Decide on a date to mark the occasion. It can be the actual date that your divorce became final, but if you prefer to mark the day you first separated or the day you last saw your ex, then go ahead and party on that day instead. The wonderful thing about a divorce party is that it's all about you--no need for consensus, as who cares what your ex thinks?
Invite friends and family members to mark the occasion with you. If you like, you can send out invitations made by xeroxing the relevant part of your divorce decree--the part that declares your marriage dissolved.
Decorate for your divorce anniversary party with lots of pictures of you enjoying your wonderful new life. You can also include memorabilia to mark any new hobbies or interests you've taken up since your release from couplehood, or any old passions you've returned to.
Make a mixed tape of music that you like, particularly if it's music that your ex hated. You can also go with a theme, using classics like "I Will Survive," "D-I-V-O-R-C-E," and even "Goodbye Earl."
Play a few divorce-themed games like "Pin the Horns on the Ex" or "Queen/King for a Day." This last-named game involves swapping stories about rotten exes (whether or not they were actual marital partners), and whoever wins gets to wear a rhinestone tiara--or, for men, some other manly hat of choice like a ball cap with a snarky slogan about an ex-wife.

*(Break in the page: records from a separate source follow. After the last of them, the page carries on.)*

B9 Ba3 O18 Y1 in P6₃/m, No. 176, free holes
functional: HSE06 + spin-orbit coupling
remark: The holes are so heavy that they may hop rather than move in bands, which the calculation assumes
thermopower S with 1e+18 carriers/cm³ at 600 K: 754 uV/K
thermopower S with 1e+19 carriers/cm³ at 600 K: 556 uV/K
thermopower S with 1e+20 carriers/cm³ at 600 K: 357 uV/K
thermopower S with 1e+21 carriers/cm³ at 600 K: 156 uV/K

P1 Ru1 Sb1 in Pmn2₁, No. 31, mobile electrons
functional: HSE06 + spin-orbit coupling
thermopower S with 1e+18 carriers/cm³ at 600 K: -537 uV/K
thermopower S with 1e+19 carriers/cm³ at 600 K: -401 uV/K
thermopower S with 1e+20 carriers/cm³ at 600 K: -217 uV/K
thermopower S with 1e+21 carriers/cm³ at 600 K: -78 uV/K

scheelite-type BaMoO4 in I41/a, holes
functional: HSE06 + spin-orbit coupling
thermopower S with 1e+18 carriers/cm³ at 600 K: 836 uV/K
thermopower S with 1e+19 carriers/cm³ at 600 K: 637 uV/K
thermopower S with 1e+20 carriers/cm³ at 600 K: 439 uV/K
thermopower S with 1e+21 carriers/cm³ at 600 K: 241 uV/K

O3-NaScO2 in R-3m, electrons
functional: HSE06 + spin-orbit coupling
thermopower S with 1e+18 carriers/cm³ at 600 K: -704 uV/K
thermopower S with 1e+19 carriers/cm³ at 600 K: -506 uV/K
thermopower S with 1e+20 carriers/cm³ at 600 K: -310 uV/K
thermopower S with 1e+21 carriers/cm³ at 600 K: -135 uV/K

rutile titanium dioxide, mobile electrons
functional: HSE06 + spin-orbit coupling
thermopower S with 1e+18 carriers/cm³ at 600 K: -810 uV/K
thermopower S with 1e+19 carriers/cm³ at 600 K: -611 uV/K
thermopower S with 1e+20 carriers/cm³ at 600 K: -414 uV/K
thermopower S with 1e+21 carriers/cm³ at 600 K: -223 uV/K

lanthanum oxysulfate (La₂O₂(SO₄)) in C2/c, No. 15, free holes
functional: r2SCAN + spin-orbit coupling
thermopower S with 1e+18 carriers/cm³ at 600 K: 823 uV/K
thermopower S with 1e+19 carriers/cm³ at 600 K: 624 uV/K
thermopower S with 1e+20 carriers/cm³ at 600 K: 426 uV/K
thermopower S with 1e+21 carriers/cm³ at 600 K: 226 uV/K

Cd4 Mg1 Se5 in I4̄, No. 82, mobile electrons
functional: r2SCAN + spin-orbit coupling
thermopower S with 1e+18 carriers/cm³ at 600 K: -330 uV/K
thermopower S with 1e+19 carriers/cm³ at 600 K: -151 uV/K
thermopower S with 1e+20 carriers/cm³ at 600 K: -47 uV/K

lakargiite (calcium zirconate), free holes
functional: HSE06 + spin-orbit coupling
thermopower S with 1e+18 carriers/cm³ at 600 K: 828 uV/K
thermopower S with 1e+19 carriers/cm³ at 600 K: 630 uV/K
thermopower S with 1e+20 carriers/cm³ at 600 K: 434 uV/K
thermopower S with 1e+21 carriers/cm³ at 600 K: 252 uV/K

Calculated properties

| compound | symmetry | method | remark | result |
|---|---|---|---|---|
| 4H-SiC/Al0.9Tm0.1O1.5 interface | - | r2SCAN with hybrid band edges | a learned potential made the glass; this method failed a lab check: barrier for electrons; 4f levels left out | electron barrier 0.943 eV |
| CdTe(111)B deposited on BaTe3(101), lattice match 3 | - | r2SCAN+rVV10 with HSE06 band edges | - | valence offset (film less substrate) 0.443 eV; conduction offset (film less substrate) 0.352 eV |
| 2D heterostructure SnSb2Te4/PtTeS | - | r2SCAN+rVV10 | unreliable, as it has next to no gap | binding energy 17.0 meV/Å²; spacing 3.28 Å; interface dipole -0.695 eV |
| Zr2Ge2SbTe | P4mm | r2SCAN+rVV10 | - | volume 21.2 Å³ per atom |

First-principles data

PET-OMat-S (machine-learned potential) predicts that ordered Sn<sub>0.4</sub>Si<sub>0.2</sub>Ge<sub>0.4</sub> in R3m (under 4 GPa pressure) (remark: without LO-TO splitting) has a highest optical phonon frequency at Γ of 378 cm⁻¹.
r2SCAN gives In<sub>4</sub>NP<sub>2</sub>As in P-4m2 (remark: without LO-TO splitting) a highest optical phonon frequency at Γ of 404 cm⁻¹.
rVV10 predicts that Zr<sub>3</sub>SnSTe<sub>7</sub> in P3m1 (remark: without LO-TO splitting) has a highest optical phonon frequency at Γ of 251 cm⁻¹.
HSE06 predicts that SrS2 in Immm (on the lattice of BaS2) (remark: without LO-TO splitting) has a highest optical phonon frequency at Γ of 485 cm⁻¹. When SrS2 (C2/c) is measured, the highest zone-centre phonon is 474 cm⁻¹ (nanostructure, Raman).
rVV10 gives ordered In<sub>0.25</sub>Ga<sub>0.75</sub>Te<sub>0.75</sub>S<sub>0.25</sub> in P3m1 (ε<sub>biax</sub> = +2% in the (0001) plane) (remark: without LO-TO splitting) a highest optical phonon frequency at Γ of 262 cm⁻¹.
HSE06 predicts that AgPd<sub>2</sub>Sc in P4/mmm (remark: without LO-TO splitting) has a highest optical phonon frequency at Γ of 206 cm⁻¹.
LDA predicts that MgSnO<sub>3</sub> (magnesium metastannate) in P2<sub>1</sub>/m (-2.4% uniaxial strain parallel to [010]) (remark: without LO-TO splitting) has a highest optical phonon frequency at Γ of 722 cm⁻¹.
HSE06+D3(BJ) gives Hf<sub>2</sub>GeS<sub>4</sub>Se<sub>2</sub> in Cm (-0.5% uniaxial strain parallel to [010]) (remark: without LO-TO splitting) a highest optical phonon frequency at Γ of 370 cm⁻¹.
HSE06 predicts that Zn3Al in P-6m2 (remark: without LO-TO splitting) has a highest optical phonon frequency at Γ of 173 cm⁻¹.
r2SCAN predicts that Cu3Au-type Ir<sub>3</sub>Nb (+2% uniaxial strain parallel to [110]) (remark: without LO-TO splitting) has a highest optical phonon frequency at Γ of 173 cm⁻¹.
HSE06 gives Ti2ZnGe in I4/mmm (remark: without LO-TO splitting) a highest optical phonon frequency at Γ of 303 cm⁻¹.
r2SCAN predicts that GaIn<sub>2</sub>PSb<sub>2</sub> in P3m1 (cell parameters taken from In<sub>2</sub>GaAsSb<sub>2</sub>) (remark: without LO-TO splitting) has a highest optical phonon frequency at Γ of 302 cm⁻¹.
rigid-ion Morse (force field) predicts that Ni<sub>2</sub>GeO<sub>4</sub> (nickel germanate) in Fd-3m (under 4 GPa pressure) (remark: without LO-TO splitting) has a highest optical phonon frequency at Γ of 914 cm⁻¹.
PBEsol predicts that SrGaP in P4/nmm (remark: without LO-TO splitting) has a highest optical phonon frequency at Γ of 360 cm⁻¹.
PBEsol gives β-CuCNS in P6<sub>3</sub>mc (remark: without LO-TO splitting) a highest optical phonon frequency at Γ of 2197 cm⁻¹. Experimentally, CuCNS (3-layer polytype, R3m) has a highest zone-centre phonon of 2173 cm⁻¹ (powder, Raman).
HSE06 gives SnAgPdHf in F-43m (remark: without LO-TO splitting) a highest optical phonon frequency at Γ of 136 cm⁻¹.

Break out the champagne--it's not just for toasting couples and should be reclaimed as the official beverage of celebrating singles as well. If you do not care for it, feel free to serve beer, wine, margaritas or anything else you and your friends like, particularly if it wasn't a favorite with your ex.
Serve lots of unhealthy fried foods and chocolate desserts or shrimp cocktail and caviar. Whatever speaks of self-indulgence to you, that is what you should have at your party. Celebrate your freedom to eat what you like, without having to impress, placate or accommodate anyone else.

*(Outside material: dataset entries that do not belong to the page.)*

Simulation summary

* NaLi2WO3F3 in #146: DFT (PBEsol) incompressibility 54 GPa
* VNi3Se4 in #215, Mn incorporated on the vanadium sublattice, 1 in every 4 substituted: DFT (PBEsol) energy of substitution 0.76 eV
* CuTiGe in Pnma: HSE06 hybrid DFT D(E) averaged from about 0.4 eV below to about 0.4 eV above EF 0.425 states/eV per atom
* Zn2WMoN4 (11-20) in #187, film 4.3 angstroms in thickness: r2SCAN meta-GGA mean nearest-neighbour (NN) spacing 1.858 Å, height difference between the highest and lowest nuclei in the film 3.397 Å, separation of the closest pair of atoms 1.837 Å
* Pt3Ni7 in #12: r2SCAN meta-GGA D(E) averaged from about 0.2 eV below to about 0.2 eV above EF 1.133 states/eV per atom, degree of spin polarisation around EF -73.34 %, max. atomic spin moment ms 0.926 μB
* Ag3InSn2 in #63: DFT-LDA D(E) averaged from about 0.4 eV below to about 0.4 eV above EF 0.342 states/eV per atom
* Zr3Ga5 in Cmcm, Hg substituting for Ga (site 1 of 3), 1 in 20: HSE06 hybrid DFT energy of substitution 1.00 eV
* ZrSSe in P2/m, sheet, 3 layers: HSE06+D3 electron affinity (EA) 5.23 eV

Feel free to invite your married friends (although just one half of each couple) Many of them have already been divorced, and 50% of the rest of them will be divorced later. If you do not want a large party, you can just go out to dinner or a show with one friend, or even solo--take back your power to do what you want, when you want to without having to have another person agree to do it with you.
Stick to one gender of guests, or at least to people who date/break up with members of one gender (i.e. it's OK to mix straight women and gay men, but straight men might feel uncomfortable at a straight woman's breakup party and vice-versa).